Meanwhile, UK delegate Cliff Codona, who was himself evicted from Woodside, and
primary delegate Kay Beard, of the UK Association of Gypsy Women, intend to put a resolution forward at the ERTF session in Strasbourg calling for a moratorium on evictions and other forms of legalised ethnic-cleaning currently common not only in Britain but in many parts of  Europe.

A second proposed resolution from the UK representatives to the expected assembly of elected delegates from some 40 countries urges the ERTF to “encourage and promote” the celebration of 8 April as Roma Nation Day by hundreds of Romani and Traveller organisations in Council of Europe member states.

This call to take the lead in the further mobilization Europe’s ten million Roma, on the occasion of the 35th anniversary of Roma Nation Day, is likely to find wide support among those delegates who are already bent on extending the role of the Forum beyond that of a mere consultative body.

Travellers Fight for Homes

Travellers Tell Officials; “We’ll Fight For Our Homes”

The first-ever talks with local government officials to take place at Dale Farm, the 85-family community threatened with destruction by Basildon district council, appears have produced a positive outcome. Residents’ spokesman Richard Sheridan has welcomed a proposal from Philip Hamberger, assistant to chief executive Bala Mahedram, to set up an inter-community public meeting at Crays Hill later this autumn. “We’re obliged to promote good community relations,” newly-appointed diversity consultant Fola Kudehinbu, told the meeting held at the home of resident Mary Ann McCarthy. (13 Sept). Mrs McCarthy said all the residents wanted was to be left in peace to enjoy the homes they had created on the land they had purchased. They wanted nothing from the council except a piece of paper granting planning permission.

What no one wanted, she said, was for the council to send in bulldozers and crush everything that belonged to them, along with their hopes and dreams for a better future for their children and grandchildren. “I don’t want to see all the children shouting and screaming,” Mrs McCarthy told Mr Hamberger. “We’ll put up a fight if you send the bailiffs in here.”

In response Mr Hamberger said he personally could not alter the decision made by the council to spend £2 million on an eviction operation. For now it was up to the courts. But whoever was left at Dale Farm, whether 20% or 50% of the present population, his purpose was to improve relations.

“You can’t improve relations by evicting people,” interjected Wickford resident Anna Kobayashi. “We have a hundred Travellers coming to our church and that to my mind is real community relations.”

Mr Sheridan said he was determined to see 100% of the people remained. “We don’t want you to spend £2 million trying to get us off here – keep your money and leave us to live happily ever after.”

He suggested that the council could help promote a better image of Travellers simply by using different language. For start, the word encampment should be dropped and Dale Farm described instead as a village.

Dale Farm campaigner Grattan Puxon pointed out that on past evidence of the way bailiff company Constant & Co. operate, Basildon council would be breaking the law should direct action be ordered. In particular, he warned against the use of heavy machinery belonging to HE Services.

“Video evidence,” said Mr Puxon, “shows Constant terrorising children and wantonly burning property. These eviction operations contravene health and safety regulations.”

He reminded the council officials that at the recent eviction involving families at nearby Hovefields Avenue Constant and HE Services had acted in contempt of a high court injunction by sending a bulldozer crashing through fences on the property of Mrs Gilheaney, of Ash
View.

ASSIGNMENT —
Use the text on Travellers and Dale Farm to answer these briefly.
(a) On which date is Roma Nation Day celebrated?
(b) At whose home did the meeting with council officials take place?
(c) What word did Mr Sheridan want used for Dale Farm in place of "encampment"?

DATA RECORDS —
DFT results

Task: estimate the PBE0 result for silver cadmium indium sulfide (AgCd₂InS₄) [I-42m].
Answer: calculated band gap 2.43 eV

Q: What does PET-MAD-S 1.6 (machine-learned potential) give for the Ba-Au-Sn compound BaAuSn [P6₃/mmc] (under biaxial strain of +1.5% in the (11-20) plane, other dimensions fixed)?
A: The energy relative to the unstrained cell is 4.258 meV/atom and the mean in-plane stress, positive in tension is 1.345 GPa.

Task: estimate the mBJ result for Mg2Cd2HgSeTe4 [Cm] (-1% biaxial strain in the (010) plane).
Answer: calculated smallest direct gap 1.657 eV

Q: What does r²SCAN give for Y₂Ta₂GeSi [P4mm]?
A: The resistivity from phonons at 300 K (in the basal plane) is 77.54 μΩ cm, the resistivity from phonons at 300 K (along c) is 104.5 μΩ cm, the electron-phonon coupling constant λ is 0.716 and the electrons' mean free path at 300 K is 2.738 nm.

Q: What does PBEsol+D3 give for MgBeSi₂As₄ [I-4]?
A: The hole mass (harmonic mean over directions) is 0.255 m_e.

Q: What does HSE give for Ni2AuCd [P4/mmm] (+0.5% uniaxial strain along [100])?
A: The lowest optical phonon at the zone centre (negative if imaginary) is 74.87 cm⁻¹.

Q: What does BEEF-vdW give for the Ti-Mo-Ga compound Ti₃MoGa₂ [P2/m]?
A: The volume is 15.8 Å³ per atom.

Q: What does r²SCAN give for CuAl2-type FeGe₂ (uniaxial [001] strain of -2.4%) (remark: without LO-TO splitting)?
A: The highest zone-center phonon frequency is 347 cm⁻¹.

Task: estimate the GGA-PBEsol result for potassium rhodium telluride (KRhTe₂) [P-3m1].
Answer: mean electron effective mass 0.24 electron masses

Task: estimate the GGA-PBEsol result for the Mo-Rh-Cu compound MoRhCu [Imm2].
Answer: lattice constant a 2.708 Å, lattice constant b 3.757 Å, lattice constant c 7.886 Å, density 10.86 g/cm³ and mean distance to the nearest neighbour 2.620 Å

Task: estimate the r²SCAN result for potassium tantalum oxide (KTaO₃) [Pm-3m] ((110) plane strained biaxially by -0.75%) (remark: without LO-TO splitting).
Answer: highest zone-center phonon frequency 561 cm⁻¹
Experimentally, unstrained KTaO3 (Pm-3m) has a highest zone-centre phonon of 546 cm⁻¹ (single crystal, 300 K, hyper-Raman scattering).

Task: estimate the MACE-MPA-0 (machine-learned potential) result for the Cr-W-Mo-Pt compound CrWMo₂Pt₈ [I4/mmm].
Answer: bulk modulus 247 GPa

Q: What does GGA-PBEsol give for delafossite PdCoO₂ [R-3m] (+1.2% [11-20]/[0001] shear strain)?
A: The density of states within about 0.2 eV of the Fermi level is 0.190 states/eV per atom, the mean Fermi velocity is 4.486 10⁵ m/s, the Drude plasma energy (mean over directions) is 3.559 eV, the resistivity times mean free path, ρλ (mean over directions) is 22.60 10⁻¹⁶ Ω m², the energy relative to the unstrained cell is 0.281 meV/atom and the shear stress is 0.744 GPa.
In experiments on unstrained PdCoO2 (R-3m), the plasma energy is 4.13 eV (in the basal plane, Drude-Lorentz fit to infrared conductivity).

Q: What does TASK give for Zn2As3Br [C2/c]?
A: The hole mass (harmonic mean over directions) is 0.622 m_e.

Q: What does PET-OMat-S (machine-learned potential) give for indium gallium sulfide (InGaS₂) [Pmn2₁] (remark: doubtful: it relaxed to a cell whose proportions differ from the given one's by over 8%)?
A: The formation energy is -0.54 eV per atom.

Q: What does r²SCAN give for yttrium scandium nitride (YScN₂) [P3m1]?
A: The hole mass (harmonic mean over directions) is 0.405 m_e.

Q: What does WC give for the Sc-Ru-Ni-Sn compound ScRuNiSn [F-43m]?
A: The formation energy is -0.51 eV per atom.

Task: estimate the rVV10 result for GeSb₂Te₄ [R3m] ((0001) plane strained biaxially by +1%).
Answer: energy relative to the unstrained cell 1.370 meV/atom and mean in-plane stress, positive in tension 0.654 GPa

Task: estimate the GGA-PBEsol result for the Sr-Ni compound SrNi₃ [R-3m].
Answer: lowest optical phonon at the zone centre (negative if imaginary) 67.23 cm⁻¹

Task: estimate the r²SCAN result for the V-Zn compound V₃Zn [Pm-3n].
Answer: formation energy 0.01 eV per atom

Task: estimate the r²SCAN result for La₂Ni₂ON₃ [Fmmm].
Answer: density of states within about 0.4 eV of the Fermi level 0.679 states/eV per atom and highest zone-centre vibration of the computed cell 672.3 cm⁻¹

Task: estimate the HSEsol result for Ti4Bi2Sb5As [Amm2].
Answer: density of states within about 0.4 eV of the Fermi level 0.262 states/eV per atom

Q: What does MACE-MPA-0 (machine-learned potential) give for the Mo-Au-Zn compound MoAu₆Zn [P4/mmm]?
A: The lowest optical phonon at the zone centre (negative if imaginary) is 54.29 cm⁻¹.

Task: estimate the r²SCAN result for calcium tantalum oxide (Ca₂Ta₂O₇) [C2/m].
Answer: volume 16.0 Å³ per atom
Measurements on Ca2Ta2O7 (Fd-3m) find a volume of 12.67 Å³/atom (diffraction).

EXERCISE SOLUTION —
(a) 8 April
(b) Mary Ann McCarthy's
(c) Village